ZCTU approaches ConCourt over law amendments

Source: ZCTU approaches ConCourt over law amendments – The Zimbabwe Independent June 23, 2017

THE workers’ representative body, the Zimbabwe Congress of Trade Unions, has approached the Constitutional Court to have sections of the Labour Act which were amended in 2015 struck off, arguing they are unconstitutional.

In the court application, ZCTU secretary-general Japhet Moyo cited Labour minister Prisca Mupfumira and Attorney-General Prince Machaya as first and second respondents respectively.

“The applicant is making this constitutional application in terms of Section 85(1)(e) of the Constitution of Zimbabwe, 2013 seeking a declaration by the Honourable Court in exercise of its jurisdiction in terms of Section 17(1)(c) of the constitution,” Moyo, who is represented by Lovemore Madhuku lawyers in the court application dated May 26 2017, said: “It is seeking an order declaring Sections 12C(3) and 93(5a) of the Labour Act (Chapter 28:01) unconstitutional, null and void as contraventions of Sections 56 and 69 of the constitution, 2013.”

He said following the July 17 2015 Supreme Court ruling which allowed employers to dismiss workers on three months’ notice without paying a retrenchment package, 20 000 members of the workers’ representative body lost their jobs.
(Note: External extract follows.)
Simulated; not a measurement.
{"formula": "Ir4Ge5", "space_group": "P-4c2", "property": "phonon spectrum", "method": {"name": "harmonic phonons by finite displacements in r²SCAN", "program": "Our DFT code for the forces and phonopy 4.13 for the interpolation, with our own scripts for the force constants and sums", "known_error": "In our tests of r²SCAN, 11 of 136 crystals with a measured structure had an imaginary mode, and in 7 crystals whose lowest mode was at 20i to 73i cm⁻¹, VASP's lay within 9 cm⁻¹ of it."}, "notes": ["The force constants are from frozen waves at 6 distinct wavevectors, on a superlattice that is at least 11 Å across.", "The zone's boundary is listed only where a wave doubles the cell.", "A negative frequency is an imaginary one.", "The values leave out spin–orbit coupling.", "The remaining notes are on the crystal's structure and ground state.", "In an intermetallic compound, boride, carbide or silicide of a transition metal, the gap in r²SCAN can be too wide as well as too narrow."], "caution": "Some of these results are doubtful; see the notes after them.", "structure": {"cell": {"a": 5.643, "c": 18.365}, "sites": [["Ir", "2a", 0, 0, 0.25], ["Ir", "2c", 0, 0, 0], ["Ir", "4h", 0.5, 0.5, 0.1361], ["Ir", "4i", 0, 0.5, 0.0557], ["Ir", "4i", 0, 0.5, 0.3237], ["Ge", "4e", 0.3222, 0.3222, 0.25], ["Ge", "8j", 0.1465, 0.2252, 0.6448], ["Ge", "8j", 0.1961, 0.341, 0.4445]], "relaxed_in": "r²SCAN", "starting_structure": "a calculated one from the Materials Project"}, "values": {"has_imaginary_modes": true, "most_imaginary_frequency_cm-1": -36, "most_imaginary_at": "Γ", "highest_frequency_cm-1": 319, "optical_frequencies_at_gamma_cm-1": [-36, 27, 27, 32, 32, 52, 52, 61, 67, 67, 80, 82, 83, 95, 95, 97, 97, 102, 104, 104, 107, 107, 109, 112, 112, 115, 115, 117, 117, 117, 117, 118, 123, 123, 123, 126, 131, 132, 132, 135, 135, 140, 140, 140, 141, 141, 147, 150, 150, 150, 150, 153, 158, 158, 158, 160, 164, 164, 171, 171, 178, 178, 181, 182, 196, 197, 197, 207, 207, 207, 209, 209, 210, 211, 218, 224, 233, 233, 235, 235, 237, 238, 249, 255, 262, 267, 267, 273, 284, 284, 285, 285, 288, 292, 292, 293, 293, 301, 304, 305, 310, 310, 314, 315, 316], "frequencies_at_zone_boundary_cm-1": {"X": [-36, -20, 44, 47, 61, 64, 67, 70, 73, 76, 78, 82, 82, 82, 88, 90, 94, 94, 95, 97, 100, 101, 106, 109, 113, 114, 114, 114, 116, 117, 120, 120, 121, 121, 123, 123, 125, 127, 127, 128, 131, 132, 134, 138, 141, 141, 142, 142, 144, 147, 148, 151, 153, 154, 155, 156, 158, 161, 162, 162, 168, 168, 176, 176, 177, 177, 180, 181, 195, 196, 201, 202, 210, 212, 215, 215, 221, 222, 225, 226, 233, 235, 240, 241, 242, 242, 245, 246, 267, 269, 272, 273, 282, 283, 286, 286, 292, 293, 294, 296, 303, 304, 304, 306, 307, 308, 310, 312], "M": [-32, -22, 47, 47, 54, 54, 67, 79, 79, 80, 80, 82, 85, 88, 90, 90, 96, 97, 100, 100, 102, 105, 105, 106, 107, 107, 109, 110, 110, 112, 112, 112, 114, 122, 122, 125, 128, 128, 128, 131, 131, 132, 132, 133, 145, 148, 149, 151, 151, 153, 153, 153, 157, 157, 157, 158, 161, 161, 161, 161, 171, 173, 173, 174, 175, 176, 177, 177, 193, 193, 201, 201, 206, 207, 222, 222, 223, 223, 232, 235, 235, 236, 236, 240, 240, 240, 246, 246, 270, 270, 271, 275, 283, 287, 289, 289, 290, 290, 292, 294, 298, 302, 302, 304, 304, 304, 305, 305], "R": [-30, -30, 46, 46, 63, 63, 70, 70, 75, 75, 78, 78, 84, 84, 86, 86, 94, 94, 97, 97, 105, 105, 105, 105, 114, 114, 114, 114, 117, 117, 119, 119, 122, 122, 123, 123, 124, 124, 126, 126, 133, 133, 137, 137, 141, 141, 142, 142, 144, 144, 149, 149, 154, 154, 155, 155, 160, 160, 161, 161, 168, 168, 176, 176, 178, 178, 180, 180, 195, 195, 201, 201, 211, 211, 215, 215, 222, 222, 226, 226, 234, 234, 241, 241, 242, 242, 246, 246, 268, 268, 273, 273, 283, 283, 286, 286, 292, 292, 295, 295, 304, 304, 305, 305, 307, 307, 311, 311], "A": [-28, -28, 47, 47, 53, 53, 72, 72, 82, 82, 82, 82, 85, 85, 87, 87, 98, 98, 101, 101, 102, 102, 106, 106, 107, 107, 108, 108, 110, 110, 112, 112, 119, 119, 123, 123, 128, 128, 130, 130, 133, 133, 134, 134, 145, 145, 149, 149, 152, 152, 153, 153, 156, 156, 157, 157, 162, 162, 162, 162, 172, 172, 173, 173, 176, 176, 177, 177, 193, 193, 201, 201, 207, 207, 222, 222, 223, 223, 233, 233, 236, 236, 238, 238, 240, 240, 246, 246, 270, 270, 273, 273, 286, 286, 289, 289, 290, 290, 292, 292, 299, 299, 303, 303, 304, 304, 305, 305], "Z": [18, 18, 23, 23, 35, 35, 43, 43, 44, 44, 57, 57, 76, 76, 87, 87, 91, 91, 100, 100, 101, 101, 105, 105, 107, 107, 112, 112, 115, 115, 118, 118, 119, 119, 122, 122, 126, 126, 133, 133, 133, 133, 135, 135, 137, 137, 139, 139, 142, 142, 148, 148, 150, 150, 158, 158, 158, 158, 162, 162, 168, 168, 173, 173, 177, 177, 192, 192, 197, 197, 207, 207, 209, 209, 209, 209, 214, 214, 230, 230, 233, 233, 235, 235, 245, 245, 258, 258, 267, 267, 284, 284, 285, 285, 291, 291, 292, 292, 293, 293, 302, 302, 310, 310, 314, 314, 315, 315]}, "dispersion_cm-1": {"(ζ, 0, 0)": {"ζ = 0": [-36, 0, 0, 0, 27, 27, 32, 32, 52, 52, 61, 67, 67, 80, 82, 83, 95, 95, 97, 97, 102, 104, 104, 107, 107, "…", 310, 310, 314, 315, 316], "ζ = 1/6*": [-37, 22, 25, 32, 34, 38, 43, 49, 55, 57, 59, 70, 71, 80, 88, "…", 305, 309, 310, 313, 313, 314], "ζ = 1/4*": [-37, 20, 32, 37, 43, 47, 52, 59, 60, 66, 70, 72, 73, 78, 91, "…", 307, 310, 312, 312, 313], "ζ = 1/2": [-36, -20, 44, 47, 61, 64, 67, 70, 73, 76, 78, 82, 82, 82, 88, 90, "…", 306, 307, 308, 311, 312]}, "(ζ, ζ, 0)": {"ζ = 0": [-36, 0, 0, 0, 27, 27, 32, 32, 52, 52, 61, 67, 67, 80, 82, 83, 95, 95, 97, 97, 102, 104, 104, 107, 107, "…", 310, 310, 314, 315, 316], "ζ = 1/6*": [-38, 25, 32, 37, 41, 42, 48, 60, 61, 62, 65, 71, 76, 79, 91, "…", 306, 309, 312, 312, 314], "ζ = 1/4*": [-37, 3, 43, 46, 48, 53, 61, 62, 67, 71, 75, 75, 79, 88, 96, "…", 303, 308, 310, 310, 312], "ζ = 1/2": [-32, -22, 47, 47, 54, 54, 67, 79, 79, 80, 80, 82, 85, 88, 90, 90, 96, 97, 100, 100, "…", 301, 302, 304, 304, 304, 305, 305]}, "(0, 0, ζ)": {"ζ = 0": [-36, 0, 0, 0, 27, 27, 32, 32, 52, 52, 61, 67, 67, 80, 82, 83, 95, 95, 97, 97, 102, 104, 104, 107, 107, "…", 310, 310, 314, 315, 316], "ζ = 1/4*": [11, 11, 23, 26, 26, 26, 33, 33, 47, 47, 60, 67, 72, 72, 84, 91, 91, 93, 98, 99, 99, 104, "…", 309, 310, 314, 315, 319], "ζ = 1/2": [18, 18, 23, 23, 35, 35, 43, 43, 44, 44, 57, 57, 76, 76, 87, 87, 91, 91, 100, 100, 101, 101, 105, 105, 107, 107, 112, 112, 115, 115, "…", 293, 293, 302, 302, 310, 310, 314, 314, 315, 315]}}, "density_of_states": {"bin_width_cm-1": 20, "percent_of_modes": [0, 1, 4, 5, 7, 13, 11, 11, 8, 4, 5, 8, 4, 3, 9, 7], "percent_imaginary": 1.5}, "mean_frequency_cm-1": null, "zero_point_energy_meV_per_atom": null, "vibrational_entropy_J_per_K_mol_atoms": null, "isochoric_heat_capacity_J_per_K_mol_atoms": null}, "ground_state": {"method": "r²SCAN", "program": "our DFT code", "energy_above_hull_meV_per_atom": 0, "magnetic_order": "none"}, "notes_on_the_results": {"notes": ["With so small a gap the electrons are smeared by 0.15 eV, as a metal's are, which can put some of them across it.", "The band gap in r²SCAN is too small for Born charges, so the LO–TO splitting is left out near Γ, and the top of each band of modes may be too low. So may the highest frequency, and any gap between the bands may be too wide or not be real.", "There are imaginary modes at 5 of the 6 wavevectors that were calculated. The lowest calculated mode is 36i cm⁻¹ at Γ. It has 56% of its kinetic energy on Ge and 44% on Ir. Ir moves furthest. So the crystal would distort at 0 K, unless zero-point motion prevents it. Heat can make such a structure stable, which harmonic phonons can't show.", "The sums over the modes don't count as values, since they need every mode to be real. With every imaginary mode, which is 1.5% of all, taken as a real one of the same size, the sums over the zone give a mean frequency of 170 cm⁻¹, a zero-point energy of 31.7 meV per atom, and at 298 K an entropy of 33.9 and a heat capacity of 23.4 J/(K·mol of atoms).", "The dispersion's lines are in the reciprocal axes of the conventional cell, and run from Γ up to the wave that doubles the primitive cell. A point with * is interpolated, which is least sure for the lowest branches, and can make a real mode imaginary. A mode with * that lies below the lowest calculated one may be the interpolation's own error. Without the LO–TO splitting, its longitudinal modes may be too low at ζ = 0, and any interpolated point is less sure. Only the lowest and the highest modes are listed, and … stands for the rest.", "The remaining notes are on the crystal's structure and ground state.", "Learned potentials relaxed some other structures of this formula and put them higher, and DFT didn't calculate them, so one may still be lower.", "The ground state's band edges weren't searched for again with spin–orbit coupling, so its gap with that may be too wide."]}, "run_times": {"this_property": ["Our DFT code, r²SCAN single point, 133 runs: from 77 s (36 atoms, 128 k-points) to 12 min (72 atoms, 64 k-points) on 16 vCPUs, summing to 12 h.", "phonopy, phonon spectrum and thermal properties from given force constants (36 atoms): 2 s on 4 vCPUs (AMD EPYC).", "phonopy, phonon density of states from given force constants (36 atoms): 2 s on 4 vCPUs (AMD EPYC).", "phonopy, phonon dispersion from given force constants (36 atoms): 1 s on 4 vCPUs (AMD EPYC).", "Together these used 192 vCPU-hours."]}}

Moyo pointed out in the application that the amended act No. 5 of 2015 introduced new Sections 12C(3) and 93(5a) into the Labour Act which he said “have brought their own untold injustice in the labour world and are adversely affecting applicant’s members”.

“An employee who has been retrenched is entitled to a minimum retrenchment package. Notwithstanding the centrality of a retrenchment package to a person who has lost a job, the person may lose the enjoyment of a statutory right at the instance of a mere committee called a ‘Retrenchment Board’.

“A statutory right is lost at the instance of a body that is not a court?,” Moyo said in the application of some of the adverse effects of the sections they are seeking to nullify. “As if the above is not enough, there is no specific right for the person involved to be heard by the Retrenchment Board nor is there a right of appeal for the employee.”

Moyo pointed out that as long as Sections 12C(3) and 93(5a) remained on the statutes, many more of their members will not get minimum retrenchment packages and will continue to be deprived of the benefits of rulings made in their favour by labour officers.

“Applicant therefore has a real and substantial interest in a determination of the constitutionality of Sections 12(C) and 93(5a) of the Labour Act (Chapter 28:01) in the interests of its members,” Moyo wrote in the application. This comes at a time when government, business and labour are engaged in negotiations to amend the entire Labour Act with a draft prepared for discussion by the three social partners. — Staff Writer.